Surface Gravity Calculator

Surface Gravitational Acceleration

For a spherical body, the surface gravitational acceleration comes from g = GM/r². Here G is Newton's constant (6,674×10⁻¹¹ N·m²/kg²), M is the body's mass, and r is its radius. Drop anything in a vacuum near that surface and this is the acceleration it picks up, no matter how heavy the object itself is. That last point is exactly what Galileo set out to show with his leaning tower experiment.

A few reference values: Earth 9,81 m/s², Moon 1,62 m/s², Mars 3,71 m/s², Jupiter 24,79 m/s², the Sun 274 m/s². Even on Earth, g isn't a single fixed number. It shifts with latitude (around 9,78 at the equator versus 9,83 at the poles, thanks to the centrifugal effect and the planet's oblate shape) and it drops as you climb, losing roughly 0,003 m/s² for every kilometer of elevation.

Applications

Precise gravity readings come from gravimeters, pendulum or spring-mass instruments good down to the micro-g level. Up in orbit, NASA's GRACE and GRACE-FO satellites map tiny wobbles in Earth's gravity field to follow groundwater, the ice melting off Greenland and the movement of ocean currents. Down on the ground, civil engineers, oil prospectors and aerospace teams all need solid g values to do their work.

FAQ

Why is g lower at the equator? The Earth bulges there, so r is larger, and on top of that the planet's spin throws in a centrifugal pseudo-force that eats into g. Put together, the two cut it by about 0,5%.

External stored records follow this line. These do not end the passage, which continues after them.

Calculated properties

W_5 on α-cristobalite SiO2(101) with 4.9 F/nm², lowest-energy geometry found, no chemical reaction with the support / PBEsol (remark: the same calculation in r2SCAN+rVV10 missed its lab check; a much lower form may have been missed; rests on an intact structure that is metastable against reacting with the surface) / energy required to detach a single atom from the cluster onto the bare surface as an isolated adatom 7.79 eV
Rh_3 on clean α-MoO3(010), lowest-energy geometry found, no chemical reaction with the support / rev-vdW-DF2 (remark: the same calculation in r2SCAN+rVV10 missed its lab check; an atom lies within the surface) / energy required to detach a single atom from the cluster onto the bare surface as an isolated adatom 0.50 eV
5-atom bismuth cluster on the (0001) surface of ruthenium, lowest-energy geometry found, no chemical reaction with the support / r²SCAN+rVV10 (remark: this method missed its lab check; a larger cell may hold a lower, longer shape) / energy required to detach a single atom from the cluster onto the bare surface as an isolated adatom -0.09 eV
clean ZrN(100) surface with an adsorbed Ru_3 cluster, lowest-energy geometry found, no chemical reaction with the support / RPBE (remark: the same calculation in r2SCAN+rVV10 missed its lab check; the program warned about an electronic state) / energy required to detach a single atom from the cluster onto the bare surface as an isolated adatom 0.70 eV
3-atom Pd cluster on CH3-covered Si(111) with full coverage of one CH3 on each top-layer Si atom, lowest-energy geometry found, no chemical reaction with the support / r²SCAN+rVV10 (remark: this method missed its lab check; may include a change of the surface itself; an atom lies within the surface; includes the cost of raising sunken adatoms to the surface; a much lower form may have been missed; rests on an intact structure that is metastable against reacting with the surface) / energy required to detach a single atom from the cluster onto the bare surface as an isolated adatom -1.39 eV
clean TiC(100) surface with an adsorbed W_4 cluster, lowest-energy geometry found, no chemical reaction with the support / r²SCAN+rVV10 (remark: this method missed its lab check; rests on an intact structure that is metastable against reacting with the surface) / energy required to detach a single atom from the cluster onto the bare surface as an isolated adatom 2.97 eV
graphene-supported Mo_6 cluster, lowest-energy geometry found, no chemical reaction with the support / rev-vdW-DF2 (remark: the same calculation in r2SCAN+rVV10 missed its lab check; the program warned about an electronic state) / energy required to detach a single atom from the cluster onto the bare surface as an isolated adatom 4.59 eV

How does g change with altitude? Once you're above the surface it follows g(h) = GM/(r+h)². At the ISS altitude (~408 km), g still sits near 8,7 m/s², about 89% of what you'd feel on the ground. Astronauts float not because gravity vanished but because they're falling around the Earth in free fall.

Why is Jupiter's surface gravity only ~2,5g despite its huge mass? Its radius is enormous, around 70.000 km, roughly 11× Earth's. Since g falls off with r², that giant radius cancels out much of what the extra mass would otherwise add.